The problem with that idea was that I wasn’t really interested in it. I’ve played my share of idle games, but I just didn’t feel like making one myself.
New Concept Pitch
You gain access to a remote control interface for a robot. Starting out, you can only see nearby nodes and then travel to them. As you explore, you discover software that upgrades your interface, and notes that explain how to properly use the robot.
Among the the interfaces available to you is a camera. A noisy, poorly calibrated camera, which takes multiple seconds to download the image to your remote control interface. Do you have what it takes to find the signal buried in the noise?
The following sections may spoil puzzles for the game, if I develop it further. I’m pretty bad at finishing projects, but you’ve been warned.
Ideas for Puzzles
In case it wasn’t clear from reading the pitch, I mostly have ideas for things that could be puzzles. I didn’t have any idea for a broader narrative or a satisfying conclusion.
NavMind
The start of the game would revolve around exploring different “points of interest”. At these points of interest you would be able to find various notes and interfaces. Exploring a new point of interest would be as easy as clicking a button. In universe, a separate processor called the NavMind is responsible for tracking these points of interest.
Crucially, the NavMind is not designed to expose every possible corner of the world to you, the remote operator. It’s purpose is to make it easy to maneuver the robot to where it’s supposed to go.
The key to this puzzle would be:
- Giving the player another way of moving the robot.
- Giving the player another way of seeing the world (the camera would be a big part of this).
- Making the player realize that “points of interest” are an incomplete description of the world.
- Having the player discover how to “manually” explore the world.

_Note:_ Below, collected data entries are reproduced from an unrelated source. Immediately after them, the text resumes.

Approximate values from a learned model for possibly hypothetical materials

Calculations on the interface of β-AlGaO$_3$ with β-In$_{0.25}$Al$_{0.75}$GaO$_3$, pseudomorphic on β-Al$_{1.25}$Ga$_{0.75}$O$_3$(010) with an ML model of a dielectric-dependent hybrid+SOC (remark: this method failed a lab check) yield a valence band offset E$_v$(first layer) − E$_v$(second layer) of -0.07 eV.

With an ML model of a dielectric-dependent hybrid+SOC, we obtain for KNbO3/Ba0.5Sr0.5GeO3 on SrTiO3(001) (remark: this method failed a lab check) a valence band offset E$_v$(first layer) − E$_v$(second layer) of -0.37 eV.

With an ML model of a dielectric-dependent hybrid+SOC, we obtain for the interface of β-Al$_{0.75}$In$_{0.5}$Ga$_{0.75}$O$_3$ with β-In$_{0.5}$Al$_{1.5}$O$_3$, pseudomorphic on β-In$_2$O$_3$(−201) (remark: this method failed a lab check) a valence band offset E$_v$(first layer) − E$_v$(second layer) of 0.34 eV.

Calculations on the interface of AgTaO$_3$ with KNbO$_3$, pseudomorphic on Sr$_{0.5}$Pb$_{0.5}$SnO$_3$(001) with an ML model of a dielectric-dependent hybrid+SOC (remark: this method failed a lab check) yield a valence band offset E$_v$(first layer) − E$_v$(second layer) of 0.28 eV.

With an ML model of a dielectric-dependent hybrid+SOC, we obtain for the interface of LaAlO$_3$ with Bi$_{0.5}$Y$_{0.5}$ScO$_3$, pseudomorphic on SrTiO$_3$(001) (remark: this method failed a lab check) a valence band offset E$_v$(first layer) − E$_v$(second layer) of -1.01 eV.

With an ML model of a dielectric-dependent hybrid+SOC, we obtain for PbZr0.5Ti0.5O3/SrZr0.75Ti0.25O3 on LaScO3(001) (remark: this method failed a lab check) a valence band offset E$_v$(first layer) − E$_v$(second layer) of 1.18 eV.

Calculations on the interface of PbGe$_{0.5}$Ti$_{0.5}$O$_3$ with SrSnO$_3$, pseudomorphic on CaTiO$_3$(001) with an ML model of a dielectric-dependent hybrid+SOC (remark: this method failed a lab check) yield a valence band offset E$_v$(first layer) − E$_v$(second layer) of 1.78 eV.

Calculations on SrHf0.5Ti0.5O3/CaHf0.75Ti0.25O3 on BaSn0.5Ti0.5O3(001) with an ML model of a dielectric-dependent hybrid+SOC (remark: this method failed a lab check) yield a valence band offset E$_v$(first layer) − E$_v$(second layer) of 0.11 eV.

Calculations on the interface of SrSnO$_3$ with LaLu$_{0.25}$Sc$_{0.75}$O$_3$, pseudomorphic on KTaO$_3$(001) with an ML model of a dielectric-dependent hybrid+SOC (remark: this method failed a lab check) yield a valence band offset E$_v$(first layer) − E$_v$(second layer) of -1.08 eV.

Calculations on the interface of β-Ga$_{1.5}$In$_{0.5}$O$_3$ with β-Al$_{0.25}$In$_{0.25}$Ga$_{1.5}$O$_3$, pseudomorphic on β-Al$_{0.75}$Ga$_{1.25}$O$_3$(001) with an ML model of a dielectric-dependent hybrid+SOC (remark: this method failed a lab check) yield a valence band offset E$_v$(first layer) − E$_v$(second layer) of 0.14 eV.

With an ML model of a dielectric-dependent hybrid+SOC, we obtain for the interface of LaInO$_3$ with SrTi$_{0.25}$Zr$_{0.75}$O$_3$, pseudomorphic on KTaO$_3$(001) (remark: this method failed a lab check) a valence band offset E$_v$(first layer) − E$_v$(second layer) of 0.54 eV.

Calculations on the interface of PbTiO$_3$ with Ca$_{0.5}$Ba$_{0.5}$TiO$_3$, pseudomorphic on BaTiO$_3$(001) with an ML model of a dielectric-dependent hybrid+SOC (remark: this method failed a lab check) yield a valence band offset E$_v$(first layer) − E$_v$(second layer) of 0.95 eV.

With an ML model of a dielectric-dependent hybrid+SOC, we obtain for the interface of β-Ga$_{1.5}$In$_{0.5}$O$_3$ with β-Al$_{0.75}$In$_{0.5}$Ga$_{0.75}$O$_3$, pseudomorphic on β-Al$_{1.25}$In$_{0.5}$Ga$_{0.25}$O$_3$(−201) (remark: this method failed a lab check) a valence band offset E$_v$(first layer) − E$_v$(second layer) of 0.04 eV.

Calculations on β-Al0.5In0.5GaO3/β-In0.25Ga1.75O3 on β-Ga2O3(001) with an ML model of a dielectric-dependent hybrid+SOC (remark: this method failed a lab check) yield a valence band offset E$_v$(first layer) − E$_v$(second layer) of 0.21 eV.

Calculations on the interface of β-Ga$_{1.75}$In$_{0.25}$O$_3$ with β-AlGa$_{0.75}$In$_{0.25}$O$_3$, pseudomorphic on β-AlGaO$_3$(010) with an ML model of a dielectric-dependent hybrid+SOC (remark: this method failed a lab check) yield a valence band offset E$_v$(first layer) − E$_v$(second layer) of 0.07 eV.

Calculations on the interface of β-Ga$_{0.5}$Al$_{1.5}$O$_3$ with β-In$_{0.25}$Al$_{0.75}$GaO$_3$, pseudomorphic on β-Al$_{0.75}$In$_{0.25}$GaO$_3$(010) with an ML model of a dielectric-dependent hybrid+SOC (remark: this method failed a lab check) yield a valence band offset E$_v$(first layer) − E$_v$(second layer) of -0.15 eV.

I wasn’t sure how I was going to give the player manual movement of the robot. One idea was to make a software package the user can find; e.g. an upgrade that the player can pick up. However I wasn’t thrilled with this idea because I wanted the game like Outer Wilds, where the only only barrier to solving the game is your knowledge of it.
Command Line
A potential way to have hidden functionality is by adding a command line to the robot. This is how Basilisk 2000 deals with this problem. Now instead of needing an upgrade, you just need to know the magic word.
This wouldn’t necessarily rule out having upgrades either. The upgrades could instead be a more discover-able or more convenient way of using the commands.
Camera
This one draws a bit more from my day job. We use a camera as a part of a measurement system so I’ve needed to learn and implement techniques for reducing noise in the output images. I wanted to put some of that into the game.
Making this an actual puzzle instead just “Scientific Camera Simulator 3000” requires a bit more thought, but I have a couple ideas:
- Basic Reading Challenge: Crank up all ways an image can come out wrong until seeing anything is a challenge in itself.
- Precision Answer Challenge: Some kind of door that requires a precise measurement to be made to unlock it.
- Image Recognizer: Some other robot uses computer vision and you need to show them a nice clean image to make them do something.
As for the hurdles the player would have to overcome:
- Bias/Dark Image: Even if you cover up an image sensor, the pixels won’t be all be 0. Dark current and biased pixels prevent an image from being completely dark. This is typically handled by taking a picture with the lens-cap on and then subtracting that image out of other images. One idea I had was to make the camera do this by default, but with the dark image corrupted. The player would have to create a new dark image to see anything useful in the images.
- Correct Exposure/Gain/Offset Settings: You may have played around with these settings on your own smartphone’s camera. Requiring the user to find the correct settings could be a puzzle in it’s own right, or it could be combined with the opaque user interface idea.
- Read noise: Every time a pixel is read, there is some random noise added. The typical solution is to take many images and combine them to produce a cleaner image.
Download Speed
To prevent some of the puzzles from being trivially brute forced, I decided to make the images take a while to “download”. While the image is already stored on the robot, seeing it in the remote control interface requires downloading it over an agonizingly slow connection. This also puts more importance on the NavMind, as such a slow frame rate would make navigating using only the camera impossible.
I did also have the idea to add a compression software upgrade that improves the download speed somewhat.
Signal Processing
This is less thought out, but given the slow connection mechanic, perhaps it would make sense to introduce reports that take less time to download? It would depend on the puzzle, but one of the key concepts is that it’s not the robot or user interface that is slow, it’s the connection between them.
The puzzle here might be in learning to understand how to read these plots of data, and when to use them.